To get the equation of the projection of the line, we will start from the intersection of line of plane and to get the intersection of line of plane, we will derive it from the given two planes. Then we will find the direction ratio of the intersection line. After that we will get the equation f the projection of the line using the following formula as:
$\dfrac{x-{{x}_{1}}}{a}=\dfrac{y-{{y}_{1}}}{b}=\dfrac{z-{{z}_{1}}}{c}$

Complete step by step solution:
Since, the given planes are:
$\Rightarrow 8x-y-7z=8$ … $\left( i \right)$
And
$\Rightarrow x+y+z=1$ … $\left( ii \right)$
Now, we will try to get the point of intersection of these planes.
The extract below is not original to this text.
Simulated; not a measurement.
{"formula": "SiB3", "space_group": "Imma", "property": "thermal expansion", "method": {"name": "the quasi-harmonic approximation to first order (Grüneisen's relation), by finite displacements in r²SCAN", "program": "The DFT code for the forces and stresses, with our own scripts for the phonons and their sums", "known_error": "In our test of r²SCAN on 31 insulators without moments, mostly simple and all bonded in three dimensions, the mean coefficient near 300 K was typically 9% from the measured one, and nine in ten were within 20%, while the seven whose axes were compared, all uniaxial, were typically 1 × 10⁻⁶/K off along an axis and 4 at worst, which a crystal that expands more may exceed."}, "notes": ["The phonons are frozen waves at 2 special wavevectors, in supercells of up to 64 atoms, with the crystal pulled and pushed by up to 0.8%.", "The modes and the stiffness are kept as at 0 K, so above 300 K a real crystal's coefficient usually rises further than these do.", "The full quasi-harmonic approximation, which lets the crystal soften as it swells and here, as a simplification, takes each frequency as a straight line in the strain, tends to overshoot in insulators.", "The listed modes are at the volume of 0 K, and their Grüneisen parameters are for pressure from all sides. A single mode's is less sure than a group's, above all at a low frequency.", "Left out are defects, melting and other changes of phase, and any anharmonicity beyond the modes' shift with strain.", "A mean coefficient is over the directions, and at one temperature unless a range is named. The bulk moduli are Reuss's bound. Those at 0 and 300 K are the static lattice's at those temperatures' volumes, so they have only the softening that comes from swelling. The modes are grouped by frequency, and their Grüneisen parameters are weighted by heat capacity. Those, the thermal pressures and any compliances are at the volume of 0 K with zero-point motion, and the mean coefficient is the thermal pressure over three times the modulus there.", "Wavevectors q are in the reciprocal axes of the conventional cell. After ≡ comes the shortest equivalent one.", "The remaining notes are on the crystal's structure and ground state.", "The gap in r²SCAN is typically 20 to 30% too narrow, by our tests."], "values": {"mean_linear_expansion_at_300_K_1e-6_per_K": 3.6, "expansion_by_axis_at_300_K_1e-6_per_K": {"a": 5.5, "b": 3.3, "c": 2.1}, "thermal_pressure_by_axis_at_300_K_MPa_per_K": {"a": 2.0, "b": 1.7, "c": 1.4}, "compliances_at_0_K_per_TPa": {"S11": 3.47, "S22": 2.72, "S33": 2.87, "S12": -0.35, "S13": -0.55, "S23": -0.46}, "mean_linear_expansion_by_temperature_1e-6_per_K": {"100 K": 0.6, "200 K": 2.1, "300 K": 3.6, "400 K": 4.7, "500 K": 5.5, "700 K": 6.3, "1000 K": 6.8, "1300 K": 7.0}, "mean_linear_expansion_from_300_to_1000_K_1e-6_per_K": 5.8, "fully_quasi_harmonic_expansion_at_300_K_1e-6_per_K": 3.7, "mean_gruneisen_parameter_at_300_K": 0.8, "mean_frequency_by_third_of_the_modes_cm-1": {"lowest": 307, "middle": 623, "highest": 891}, "gruneisen_parameter_by_third_of_the_modes": {"lowest": 0.7, "middle": 0.8, "highest": 1.0}, "part_of_mean_expansion_by_third_of_the_modes_1e-6_per_K": {"lowest": 1.7, "middle": 1.2, "highest": 0.7}, "thermal_pressure_at_300_K_MPa_per_K": 1.7, "zero_point_swelling_percent_of_volume": 1.01, "volume_at_300_K_Å3_per_atom": 10.3, "density_at_300_K_g_per_cm3": 2.44, "static_bulk_modulus_GPa": 162, "bulk_modulus_at_0_K_GPa": 157, "bulk_modulus_at_300_K_GPa": 157, "heat_capacity_at_constant_pressure_at_300_K_J_per_K_mol_atoms": 13.3, "specific_heat_at_300_K_J_per_g_K": 0.881, "calculated_wavevectors": [{"at": "q = (0, 0, 1) ≡ (0, 1, 0)", "percent_of_zone": 50.0, "modes_as_cm-1_and_gruneisen_parameter": [[144, -0.1], [155, 2.9], [169, 1.6], [174, -0.43], [187, -0.1], [208, 1.15], [209, -0.07], [219, -0.44], [225, 0.11], [243, 0.84], [268, -0.26], [270, -0.09], [271, -0.45], [274, 0.78], [274, 1.64], [278, 0.86], [299, 0.45], [304, 1.59], [305, 2.39], [323, 0.54], [327, 2.43], [335, 1.02], [343, 0.91], [382, 0.19], [389, 1.1], [402, -0.1], [436, 0.71], [449, 1.28], [449, 1.31], [453, 0.88], [460, 0.8], [464, -0.04], [476, 0.09], [479, 1.05], [481, 0.68], [512, 0.85], [524, 0.96], [527, 1.22], [535, 0.63], [540, 0.59], [543, 0.62], [558, 0.76], [565, 0.62], [581, 0.75], [590, 0.74], [591, 0.59], [619, 0.9], [624, 0.72], [630, 1.0], [631, 0.59], [635, 0.94], [659, 0.83], [672, 0.98], [685, 1.1], [702, 0.96], [704, 1.09], [710, 0.86], [732, 1.06], [736, 1.15], [739, 0.78], [739, 0.78], [742, 0.99], [753, 0.79], [756, 0.96], [763, 0.86], [768, 1.16], [768, 0.78], [773, 0.68], [788, 0.96], [797, 0.93], [801, 0.94], [804, 0.95], [808, 0.93], [850, 0.91], [857, 1.04], [867, 1.03], [867, 0.89], [872, 0.98], [881, 0.83], [883, 1.0], [889, 1.06], [900, 1.07], [901, 1.07], [911, 1.05], [913, 1.02], [917, 1.03], [918, 0.99], [922, 0.97], [969, 1.06], [970, 1.06], [976, 1.04], [979, 1.05], [1035, 1.33], [1048, 1.26], [1054, 1.13], [1068, 1.14]]}, {"at": "q = (1/2, 0, 1/2)", "percent_of_zone": 50.0, "modes_as_cm-1_and_gruneisen_parameter": [[166, -0.2], [175, 1.78], [184, -0.09], [187, 0.72], [198, 0.35], [203, 1.32], [220, 0.66], [228, 0.71], [231, 0.21], [233, 0.43], [260, 1.69], [261, 0.15], [296, 0.92], [316, 0.46], [319, 1.95], [331, 0.43], [331, 1.93], [348, 0.51], [349, 0.98], [351, 0.95], [354, 0.65], [354, 0.93], [366, 0.33], [367, 0.04], [376, 0.85], [391, 0.42], [396, 0.7], [407, 0.56], [419, 1.11], [426, 1.15], [433, -0.07], [466, 1.16], [475, 0.65], [476, 0.84], [483, 1.12], [494, 0.44], [508, 0.91], [522, 0.59], [524, 0.83], [543, 0.67], [565, 0.9], [571, 0.86], [577, 0.76], [579, 0.76], [595, 0.6], [604, 0.65], [608, 0.66], [610, 0.59], [630, 0.84], [630, 0.96], [646, 0.93], [648, 0.79], [676, 1.01], [685, 1.01], [696, 1.08], [703, 1.04], [724, 0.93], [727, 1.02], [731, 1.03], [737, 0.89], [737, 0.82], [738, 1.01], [745, 1.06], [747, 1.04], [753, 0.73], [754, 0.75], [758, 0.75], [759, 0.73], [789, 0.92], [790, 0.93], [810, 0.92], [812, 0.92], [854, 0.95], [854, 1.07], [858, 0.98], [860, 0.87], [864, 1.07], [865, 0.97], [868, 0.86], [872, 1.03], [903, 1.03], [903, 1.07], [904, 1.06], [905, 1.04], [914, 1.03], [915, 1.04], [922, 0.97], [927, 0.96], [966, 1.1], [966, 1.08], [974, 1.05], [979, 1.04], [1045, 1.22], [1047, 1.21], [1053, 1.22], [1054, 1.21]]}]}, "measured": ["Measured: density 2.52 g/cm³ (orthorhombic)."], "structure": {"cell": {"a": 8.363, "b": 12.555, "c": 6.205}, "sites": [["Si", "8h", 0, 0.1545, 0.0025], ["Si", "8i", 0.2315, 0.25, 0.5637], ["B", "8h", 0, 0.0691, 0.7286], ["B", "8h", 0, 0.0744, 0.2764], ["B", "16j", 0.1107, 0.1126, 0.5027], ["B", "16j", 0.1749, 0.0016, 0.3447]], "relaxed_in": "r²SCAN", "starting_structure": "a calculated one from the Materials Project"}, "ground_state": {"method": "r²SCAN", "program": "dft", "energy_above_hull_meV_per_atom": 0, "magnetic_order": "none"}, "notes_on_the_results": {"notes": ["As a check, a set that samples the zone more coarsely (one special wavevector, in a supercell of 64 atoms) gives a mean coefficient of 3.6 × 10⁻⁶/K and a mean Grüneisen parameter of 0.80, both at 300 K. Along an axis the two sets' coefficients differ by up to 0.3 × 10⁻⁶/K. Both sets were chosen by the learned potentials PET-OMAD and PET-MAD, which give 4.5 and 3.3 × 10⁻⁶/K for the mean coefficient at 300 K, on structures that the potentials relaxed and DFT didn't.", "In the coarser set of wavevectors, the Grüneisen parameters of the groups of modes differ by up to 0.01, and their mean frequencies by up to 1%.", "Modes with a negative Grüneisen parameter cancel 3% of what the rest adds to the mean coefficient. In the coarser set that share is 4%.", "In DFT the crystal has no imaginary mode at the wavevectors that were calculated for these numbers, near the volume that zero-point motion gives it. It is stable throughout the zone in the learned potentials PET-OMAD, PET-MAD and PET-OMat, on structures that the potentials relaxed and DFT didn't.", "A separate calculation of its harmonic spectrum, by frozen waves, found no imaginary mode at its own wavevectors."]}, "run_times": {"this_property": ["The learned potential PET-OMAD, relaxation, and quasi-harmonic phonons in supercells (32-atom unit cell): 5.1 min on 16 vCPUs (AMD EPYC).", "The learned potential PET-MAD, relaxation, and quasi-harmonic phonons in supercells (32-atom unit cell): 8.4 min on 16 vCPUs (AMD EPYC).", "The learned potential PET-OMat, relaxation, and quasi-harmonic phonons in supercells (32-atom unit cell): 4.0 min on 16 vCPUs (AMD EPYC).", "r²SCAN single point, 44 runs (32 atoms, 72 k-points): 9 to 19 s each on 4 vCPUs (AMD EPYC), summing to 8.6 min.", "r²SCAN single point, 240 runs (64 atoms): from 14 s (36 k-points) to 32 s (45 k-points) on 16 vCPUs (AMD EPYC), summing to 84 min.", "Together these used 28 vCPU-hours."]}}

[-20.112, 11.986, 21.305], [-18.189, 10.907, 18.428], [-14.536, 6.623, 19.371], [-14.409, 8.672, 20.884], [-12.424, 7.666, 17.955], [-16.398, 9.736, 19.74], [-16.195, 11.836, 21.208], [-14.578, 10.835, 18.157], [-18.149, 12.958, 20.016], [-18.066, 15.151, 21.393], [-16.509, 13.965, 18.285], [-10.7, 6.697, 19.657], [-10.952, 8.769, 21.156], [-8.764, 7.808, 18.45], [-12.582, 9.832, 19.517], [-12.649, 11.901, 21.008], [-10.584, 10.936, 18.257], [-14.494, 12.999, 19.66], [-14.399, 15.164, 20.954], [-12.705, 14.091, 18.098], [-10.813, 13.114, 19.638], [-10.987, 15.228, 21.058], [-8.902, 14.197, 18.34], [-12.654, 16.315, 19.407], [-12.705, 18.368, 20.856], [-10.562, 17.365, 18.062], [-0.068, -0.02, 15.901], [-1.985, 2.303, 15.791], [-4.945, -0.558, 15.884], [-8.031, -3.473, 15.881], [-1.014, 7.531, 15.773], [-3.996, 4.631, 15.77], [-6.98, 1.72, 15.852], [-10.038, -1.192, 15.831], [-3.025, 9.844, 15.797], [-6.006, 6.991, 15.837], [-9.098, 4.047, 15.869], [-4.481, 8.423, 15.742], [-6.492, -2.024, 15.756], [-9.558, -4.925, 15.755], [-1.505, 11.301, 15.758], [-5.514, 3.206, 15.766], [-8.526, 0.246, 15.775], [-0.532, 3.739, 15.731], [-3.506, 0.867, 15.761], [-7.524, 5.54, 15.776], [-10.538, 2.591, 15.775], [-2.508, 6.078, 15.724], [-8.543, 6.666, 14.531], [-10.528, -3.78, 14.491], [-2.506, -0.294, 14.469], [-5.525, 9.572, 14.493], [-9.513, 1.438, 14.511], [-1.5, 4.917, 14.476], [-4.511, 2.026, 14.483], [-7.506, -0.876, 14.524], [-0.509, 10.139, 14.476], [-3.511, 7.244, 14.476], [-6.545, 4.352, 14.533], [-1.997, 8.681, 14.435], [-4.008, -1.733, 14.454], [-7.031, 8.121, 14.488], [-10.041, 5.21, 14.488], [-3.017, 3.481, 14.438], [-6.012, 0.581, 14.48], [-9.019, -2.328, 14.48], [-1.004, 1.148, 14.45], [-5.032, 5.807, 14.462], [-8.029, 2.894, 14.495], [0.017, 6.352, 14.461], [-6.019, 6.95, 12.959], [-8.025, -3.475, 12.959], [0.0, 12.741, 12.959], [-3.009, 9.846, 12.959], [-7.022, 1.738, 12.959], [-10.031, -1.158, 12.959], [-2.006, 2.317, 12.959], [-5.016, -0.579, 12.959], [-9.028, 4.054, 12.959], [-1.003, 7.529, 12.959], [-4.012, 4.633, 12.959], [-10.533, 2.606, 12.9], [-1.505, 11.294, 12.9], [-4.514, 8.398, 12.9], [-7.523, 5.502, 12.9], [-0.502, 3.764, 12.9], [-3.511, 0.869, 12.9], [-6.52, -2.027, 12.9], [-9.53, -4.923, 12.9], [-2.508, 6.081, 12.9], [-5.517, 3.185, 12.9], [-8.527, 0.29, 12.9], [-3.511, 7.239, 11.44], [-5.517, -3.185, 11.44], [-8.527, 6.66, 11.44], [-0.502, 10.135, 11.44], [-4.514, 2.027, 11.44], [-7.523, -0.869, 11.44], [-10.533, -3.764, 11.44], [-2.508, -0.29, 11.44], [-6.52, 4.344, 11.44], [-9.53, 1.448, 11.44], [-1.505, 4.923, 11.44], [-8.025, 2.896, 11.44], [-10.031, 5.212, 11.44], [-2.006, 8.687, 11.44], [-5.016, 5.792, 11.44], [-9.028, -2.317, 11.44], [-1.003, 1.158, 11.44], [-4.012, -1.738, 11.44], [-7.022, 8.108, 11.44], [-11.034, 0.0, 11.44], [-3.009, 3.475, 11.44], [-6.019, 0.579, 11.44], [-1.003, 7.529, 9.935], [-3.009, 9.846, 9.935], [-6.019, 6.95, 9.935], [-9.028, 4.054, 9.935], [-2.006, 2.317, 9.935], [-5.016, -0.579, 9.935], [-8.025, -3.475, 9.935], [0.0, 0.0, 9.935], [-4.012, 4.633, 9.935], [-7.022, 1.738, 9.935], [-10.031, -1.158, 9.935], [-5.517, 3.185, 9.972], [-7.523, 5.502, 9.972], [-10.533, 2.606, 9.972], [-2.508, 6.081, 9.972], [-6.52, -2.027, 9.972], [-9.53, -4.923, 9.972], [-1.505, 11.294, 9.972], [-4.514, 8.398, 9.972], [-8.527, 0.29, 9.972], [-0.502, 3.764, 9.972], [-3.511, 0.869, 9.972], [-9.53, 1.448, 8.371], [-0.502, 10.135, 8.371], [-3.511, 7.239, 8.371], [-6.52, 4.344, 8.371], [-10.533, -3.764, 8.371], [-2.508, -0.29, 8.371], [-5.517, 9.556, 8.371], [-8.527, 6.66, 8.371], [-1.505, 4.923, 8.371], [-4.514, 2.027, 8.371], [-7.523, -0.869, 8.371], [-3.009, 3.475, 8.442], [-5.016, 5.792, 8.442], [-8.025, 2.896, 8.442], [0.0, 6.371, 8.442], [-4.012, -1.738, 8.442], [-7.022, 8.108, 8.442], [-10.031, 5.212, 8.442], [-2.006, 8.687, 8.442], [-6.019, 0.579, 8.442], [-9.028, -2.317, 8.442], [-1.003, 1.158, 8.442], [-7.022, 1.738, 7.164], [-9.028, 4.054, 7.164], [-1.003, 7.529, 7.164], [-4.012, 4.633, 7.164], [-8.025, -3.475, 7.164], [-11.034, -6.371, 7.164], [-3.009, 9.846, 7.164], [-6.019, 6.95, 7.164], [-10.031, -1.158, 7.164], [-2.006, 2.317, 7.164], [-5.016, -0.579, 7.164], [-0.502, 3.764, 7.018], [-2.508, 6.081, 7.018], [-5.517, 3.185, 7.018], [-8.527, 0.29, 7.018], [-1.505, 11.294, 7.018], [-4.514, 8.398, 7.018], [-7.523, 5.502, 7.018], [-10.533, 2.606, 7.018], [-3.511, 0.869, 7.018], [-6.52, -2.027, 7.018], [-9.53, -4.923, 7.018]]}}], "notes_on_the_results": {"notes": ["in the first cell, the atoms of the sheet's lowest plane lie from 2.13 to 2.66 Å over the contact's top plane, and the barriers are means over places that differ by up to 0.27 eV", "in the second cell, the atoms of the sheet's lowest plane lie from 2.14 to 2.65 Å over the contact's top plane, and the barriers are means over places that differ by up to 0.26 eV", "the sheet is chemically bound, by over 1 J/m², so mixed states may lie in its gap, and the barriers only say where the free sheet's edges would lie"]}, "run_times": ["starting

So, first of all we will consider that $z=0$ . So, the above equation will be as:
$\Rightarrow 8x-y=8$ .. $\left( iii \right)$
And
$\Rightarrow x+y=1$ … $\left( iv \right)$
Now, we will add equation $\left( iii \right)$ and $\left( iv \right)$ as:
$\Rightarrow 8x-y+x+y=8+1$
Now, we will solve the above equation as:
$\Rightarrow 9x=9$
The above equation can be written as:
$\Rightarrow x=\dfrac{9}{9}$
Now, we will have the value of $x$ as:
$\Rightarrow x=1$
Here, we will use this value of $x$ in equation $\left( iv \right)$ as:
$\Rightarrow 1+y=1$ … $\left( iv \right)$
Now, we will place all the numbers one side of equal sign as:
$\Rightarrow y=1-1$
Here, we will get the value of $y$ as:
$\Rightarrow y=0$
Now, we have the intersection point of line as:
$\Rightarrow \left( {{x}_{1}},{{y}_{1}},{{z}_{1}} \right)=\left( 1,0,0 \right)$
Since, we got the points of intersection. Now, we will have to find the direction ratio of the intersection line. So, let the direction ratio of the intersection of lines is $a,b$ and $c$ .
Since, we already have the two planes, so the direction ratio of the planes is:
The direction ratio of the plane $8x-y-7z=8$ is:
$\Rightarrow \left( 8,-1,-7 \right)$
And the direction ratio of the plane $\Rightarrow x+y+z=1$ is:
$\Rightarrow \left( 1,1,1 \right)$
Since, the direction ratio of plane will be along to the direction ratio of line that is perpendicular to the line. So we will get two equations from the direction ratio as:
$\Rightarrow 8a-b-7c=0$ … $\left( v \right)$
And
$\Rightarrow a+b+c=0$ … $\left( vi \right)$
Now, we will use the equation $\left( v \right)$ and $\left( vi \right)$ to get the value of direction ratio of intersection line as:
$\Rightarrow \dfrac{a}{-1+7}=\dfrac{b}{8+7}=\dfrac{c}{-1-8}$
After solving the above equation we will get:
$\Rightarrow \dfrac{a}{6}=\dfrac{b}{15}=\dfrac{c}{-9}$
Since, we got the required value for getting the equation of the projection of line. Thus, the equation of the line of projection will be as:
$\Rightarrow \dfrac{x-{{x}_{1}}}{a}=\dfrac{y-{{y}_{1}}}{b}=\dfrac{z-{{z}_{1}}}{c}$
Now, we will apply the values as:
$\Rightarrow \dfrac{x-1}{6}=\dfrac{y-0}{15}=\dfrac{z-0}{-9}$
After solving the above equation, we will have:
$\Rightarrow \dfrac{x}{6}=\dfrac{y}{15}=\dfrac{z}{-9}$
Here, we will multiply by $3$ in above equation as:
$\Rightarrow 3\times \dfrac{x}{6}=3\times \dfrac{y}{15}=3\times \dfrac{z}{-9}$
Now, we will have the resultant equation as:
$\Rightarrow \dfrac{x}{2}=\dfrac{y}{5}=\dfrac{z}{-3}$
Hence, the equation of the projection of the line is $\dfrac{x}{2}=\dfrac{y}{5}=\dfrac{z}{-3}$ .

Note: Here, we need to take care of the calculation for direction ratio according to the relation between line and the normal of the plane. We can understand it as:
Here is the diagram that shows the line and the normal of the plane:

Since, the normal of the line is $\hat{n}$ and the direction ratio of the line is $\hat{r}$ in vector form. So,
$\Rightarrow \hat{r}\times \hat{n}=0$
In Cartesian form –
$\Rightarrow {{a}_{1}}{{a}_{2}}+{{b}_{1}}{{b}_{2}}+{{c}_{1}}{{c}_{2}}=0$
We will apply this formula for both the given equation and get the value of direction ratio of line.